Because the United States has not provided evidence of accountability that is satisfactory to the court of global public opinion, the ICC is now “insisting that justice based on evidence must be pursued by somebody, somewhere — if not in the United States or Afghanistan, then at the ICC.” Just take a moment to reflect on this revelation. The president of the International Criminal Court has just expressed that the tribunal is insisting on pursuing this matter even though an effective investigation and potential subsequent adjudication would require the cooperation of a State that has never consented to the jurisdiction of the tribunal.
Exactly what is Eboe-Osuji’s proposed solution? As he suggested in an interview shortly after the opinion piece was published, “if the U.S. considers that it is adequately addressing the allegations of crimes through its own courts, or that they have done that already, then this is the moment to inform the Court and bring that question before the judges.” This suggestion demonstrates precisely the character of a “Court that exists to sit in judgement on national systems or second-guess each action and intervene if it disagrees” described by Bill Richardson at the Rome Conference that led to the United States to reject the treaty in the first place.

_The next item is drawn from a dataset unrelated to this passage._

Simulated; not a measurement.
{"formula": "Li8PtO6", "space_group": "R-3", "property": "surface energy and band edges", "of": {"face": "(0 0 0 1)", "termination": "3 Li, with 3 O at 0.56 Å beneath it as cut"}, "method": {"name": "r²SCAN on a slab, with HSE06 for the band edges that are marked so", "program": "dft", "known_error": "In our tests on ten faces, ionisation energies were on average 0.4 eV off in HSE06 and 0.8 in r²SCAN, and up to 1.1 and 1.7 too low (MgO), and seven faces' affinities 0.3 and 0.4 eV off on average, and up to 0.9 and 1.2; the surface energy is untested."}, "notes": ["The cut breaks 23.8 Li–O (2.03 Å) bonds per nm², for the two new faces together.", "The slab is bare and stoichiometric. A learned potential (PET-OMat) chose its cut and starting positions, from which r²SCAN relaxed it, with its middle held. A reconstruction may have been missed.", "The values leave out spin–orbit coupling.", "The remaining notes are on the crystal's structure and ground state.", "In our tests on compounds of Rh, Ir, Pd, Pt or Au with oxygen or a halogen, the gap in r²SCAN was typically 30 to 50% narrower than HSE06's, which may itself be too wide."], "values": {"surface_energy_J_per_m2": 0.54, "ionisation_energy_eV": 3.24, "electron_affinity_eV": 0.57, "ionisation_energy_hse06_eV": 4.04, "electron_affinity_hse06_eV": 0.02, "tensile_surface_stress_averaged_over_directions_N_per_m": 1.6, "outer_atoms_move_out_from_slab_middle_A": {"Li": -0.03}}, "structure": {"cell": {"a": 5.391, "c": 14.95}, "sites": [["Li", "6c", 0, 0, 0.3424], ["Li", "18f", 0.0172, 0.3158, 0.2158], ["Pt", "3a", 0, 0, 0], ["O", "18f", 0.0122, 0.3168, 0.0803]], "relaxed_in": "r²SCAN", "starting_structure": "a calculated one from the Materials Project", "slab": {"atoms": 75, "thickness_A": 24.9, "surface_cell": {"a": 5.39, "b": 5.39, "gamma": 120.0}}}, "ground_state": {"method": "r²SCAN", "program": "dft", "energy_above_hull_meV_per_atom": 0, "magnetic_order": "none"}, "run_times": {"this_property": ["The learned potential PET-OMat, first guess at the structure, which DFT may not use (15 atoms): 9 s on 4 vCPUs (AMD EPYC).", "The learned potential PET-OMat, screening and relaxations of candidate slabs, 3 runs (at most 128 atoms): from 75 s (1 face) to 7.0 min (14 faces) on 16 vCPUs (Intel Xeon), summing to 10 min.", "r²SCAN relaxation in a fixed cell, 6 runs (cell with vacuum): from 9 s (45 atoms, 9 k-points, 5 steps) to 48 s (120 atoms, 12 k-points, 5 steps) on 16 vCPUs (AMD EPYC), summing to 2.4 min.", "r²SCAN single point, 5 runs: from 9 s (15 atoms, 96 k-points) to 18 s (45 atoms, 16 k-points, cell with vacuum) on 4 vCPUs (AMD EPYC), summing to 65 s.", "r²SCAN single point, 7 runs (cell with vacuum): from 7 s (45 atoms, 9 k-points) to 42 s (120 atoms, 15 k-points) on 16 vCPUs (AMD EPYC), summing to 2.1 min.", "r²SCAN single point with band energies, 3 runs (cell with vacuum): from 16 s (75 atoms, 16 k-points, bands at 14 k-points) to 67 s (120 atoms, 15 k-points, bands at 22 k-points) on 16 vCPUs, summing to 2.2 min.", "r²SCAN single point with band energies, 2 runs (15 atoms, bands at 1 k-point): 5 s (81 k-points) and 5 s (4×4×4 k-mesh) on 4 vCPUs (AMD EPYC).", "HSE06 single point with band energies (15 atoms, 81 k-points, bands at 2 k-points): 14 s on 16 vCPUs (AMD EPYC).", "HSE06 single point, 3 runs (cell with vacuum): from 23 s (45 atoms, 9 k-points) to 83 s (75 atoms, 6 k-points) on 16 vCPUs (AMD EPYC), summing to 2.2 min.", "Together these used 5.2 vCPU-hours.", "These runs were for 3 cuts of its faces together."]}}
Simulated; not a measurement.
{"formula": "Mg3CoAl3Si2", "space_group": "P-62m", "property": "Bader charges", "method": {"name": "r²SCAN, with Bader's analysis of the density", "program": "our DFT code", "known_error": "In our tests on over 100 crystals, our DFT code's and VASP's mean charges of an element differed by 0.01 e in the median, and by about 0.3 e at most, in perchlorates, where our DFT code's match a calculation with all the electrons."}, "notes": ["A Bader charge is not an oxidation state: in a salt it's usually smaller, and in an alloy it also counts how the atoms share the space.", "Our own script averages the atoms' charges, and gives any maximum of the density on a bond between two like atoms of a non-metal or metalloid to those atoms.", "Electrons between the atoms, as in an electride, count as an atom's unless the density has a maximum there.", "The remaining notes are on the crystal's structure and ground state.", "r²SCAN puts the magnetic metals Cr, Fe and Co too low in energy beside many of their compounds, so one that has been made can seem unstable, most of all where that element is among its competing phases."], "structure": {"cell": {"a": 6.882, "c": 3.567}, "sites": [["Mg", "3f", 0.3878, 0, 0], ["Co", "1a", 0, 0, 0], ["Al", "3g", 0.7592, 0, 0.5], ["Si", "2d", "1/3", "2/3", 0.5]], "relaxed_in": "r²SCAN", "starting_structure": "a calculated one from the Alexandria database"}, "values": {"mean_charges_e": {"Mg": 1.6, "Co": -3.76, "Al": 1.35, "Si": -2.54}, "mean_basin_volumes_Å3": {"Mg": 5.9, "Co": 30.6, "Al": 10.4, "Si": 33.5}}, "ground_state": {"method": "r²SCAN", "program": "our DFT code", "energy_above_hull_meV_per_atom": 119, "magnetic_order": "none"}, "run_times": {"this_property": ["Our DFT code, r²SCAN single point with Bader charges (9 atoms, 686 k-points): 40 s on 4 vCPUs (Intel Xeon)."]}}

That a State can ratify the Rome Statute and consent to such second-guessing is undoubtedly a matter of national prerogative; that the president of the tribunal now suggests this as the solution for a State that has not ratified the Rome Statute and therefore has not recognized the jurisdiction of the Court is unfathomable in the existing consent-based international legal order.

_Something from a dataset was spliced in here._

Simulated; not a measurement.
{"formula": "ZnBeSi2N4", "space_group": "I-4", "property": "band gap", "method": {"name": "HSE06, without phonons or spin–orbit coupling, but for the values that name the coupling", "program": "dft"}, "notes": ["Coordinates of k are in the reciprocal axes of the conventional cell."], "structure": {"cell": {"a": 4.24, "c": 8.256}, "sites": [["Zn", "2a", 0, 0, 0], ["Be", "2c", 0, 0.5, 0.25], ["Si", "2b", 0, 0, 0.5], ["Si", "2d", 0, 0.5, 0.75], ["N", "8g", 0.219, 0.2311, 0.6336]], "relaxed_in": "r²SCAN", "starting_structure": "a calculated one from the Open Quantum Materials Database"}, "values": {"band_gap_eV": 4.79, "gap_type": "indirect", "valence_top_at": "zone-boundary point k = (0.5, 0.5, 0)", "conduction_bottom_at": "Γ", "least_direct_gap_eV": 4.96, "least_direct_gap_at": "Γ", "band_gap_with_spin_orbit_eV": 4.79}, "ground_state": {"method": "r²SCAN", "program": "dft", "energy_above_hull_meV_per_atom": 51, "band_gap_eV": 4.04, "magnetic_order": "none"}, "notes_on_the_results": {"notes": ["Spin–orbit coupling doesn't change the gap in r²SCAN on this structure, and so is taken not to change HSE06's."], "on_the_method": {"known_error": "In our tests on crystals other than halides to which it gave 4 to 6 eV, HSE06 missed 14 measured band gaps by 0.4 eV on average, nearly always too narrow, and 28 edges of absorption by as much, either way."}}, "run_times": {"this_property": ["HSE06 single point with band energies (8 atoms, 75 k-points, bands at 3 k-points): 9 s on 16 vCPUs (AMD EPYC).", "r²SCAN+SOC single point with band energies (8 atoms, 128 k-points, with a search for the band edges over many further k-points): 7 s on 16 vCPUs (AMD EPYC).", "Together these used 4.3 vCPU-minutes.", "Of these, the runs added for a study of the band edges with spin–orbit coupling (methods run: r²SCAN+SOC) used 1.9 vCPU-minutes.", "A calculation may also rest on runs that weren't added for it."]}}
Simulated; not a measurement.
{"formula": "GdCl4", "space_group": "C2/m", "property": "Bader charges", "method": {"name": "r²SCAN+rVV10, with Bader's analysis of the density", "program": "our DFT code", "known_error": "In our tests on over 100 crystals, our DFT code's and VASP's mean charges of an element differed by 0.01 e in the median, and by about 0.3 e at most, in perchlorates, where our DFT code's match a calculation with all the electrons."}, "notes": ["Sites are numbered by element in the order of the structure's list, and are given only where an element's atoms differ by 0.05 e or more.", "A Bader charge is not an oxidation state: in a salt it's usually smaller, and in an alloy it also counts how the atoms share the space.", "Our own script averages the atoms' charges, and gives any maximum of the density on a bond between two like atoms of a non-metal or metalloid to those atoms.", "The remaining notes are on the crystal's structure and ground state.", "The gap of a halide in r²SCAN+rVV10 is typically 25 to 35% too narrow, by our tests.", "r²SCAN+rVV10 can choose the wrong magnetic order, or give one to a crystal that really has none."], "caution": "The crystal's structure or ground state is in some doubt; see the notes after the results.", "structure": {"cell": {"a": 7.242, "b": 12.464, "c": 6.887, "beta": 99.69}, "sites": [["Gd", "4g", 0, 0.1697, 0], ["Cl", "4i", 0.0556, 0, 0.7748], ["Cl", "4i", 0.3911, 0, 0.5731], ["Cl", "8j", 0.1816, 0.2826, 0.7597]], "relaxed_in": "r²SCAN+rVV10", "starting_structure": "a calculated one from the Open Quantum Materials Database"}, "values": {"mean_charges_e": {"Gd": 2.1, "Cl": -0.53}, "charges_of_unlike_sites_e": {"Cl1": -0.68, "Cl2": -0.03, "Cl3": -0.69}, "mean_basin_volumes_Å3": {"Gd": 16.8, "Cl": 32.0}}, "ground_state": {"method": "r²SCAN+rVV10", "program": "our DFT code", "energy_above_hull_meV_per_atom": 81, "magnetic_order": "antiferromagnetic"}, "notes_on_the_results": {"notes": ["The basins leave out 5% of the cell, where the density is under 0.001 electrons per bohr³.", "The remaining notes are on the crystal's structure and ground state.", "The crystal's relaxation moved far from the starting structure."]}, "run_times": {"this_property": ["Our DFT code, r²SCAN+rVV10 single point with Bader charges (10 atoms, 128 k-points, spin-polarised): 83 s on 16 vCPUs (Intel Xeon)."]}}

No Ratification, No Consent, No Cooperation
The letter from the NYC Bar Association to Congress is correct to observe that the United States “has historically been a leader in the field of international justice.” The current conflict with the ICC is not about international justice — it is about national sovereignty and the supreme value of self-determination. The International Criminal Court should not expect cooperation with an investigation conducted by a tribunal created by a multilateral treaty the United States has never ratified.
President Bill Clinton did sign the Rome Statute in the final days of his administration, although the signature was revoked by a subsequent administration and the United States has never re-signed and certainly not ratified the treaty. Even in signing the treaty, President Clinton expressed the concern that the ICC “will not only exercise authority over personnel of states that have ratified the treaty but also claim jurisdiction over personnel of states that have not.”
Recent developments have demonstrated that this concern was justified. Although economic sanctions may prove to be counterproductive in the long run, at least the current message should be crystal clear if it was not previously. Even though the Rome Statute provides a sufficient territorial nexus for the current investigation — by way of the ratification and therefore consent of the States where the alleged acts occurred — the international legal order remains founded on sovereign consent.
Thus, the ICC should expect the government of the United States to protect what it identifies as its national interests and refuse to cooperate with a proceeding in an international tribunal created by a multilateral treaty that has not been accepted into U.S. law. In the future, the ICC should continue to expect this uncooperative response — even if the president of the tribunal insists otherwise.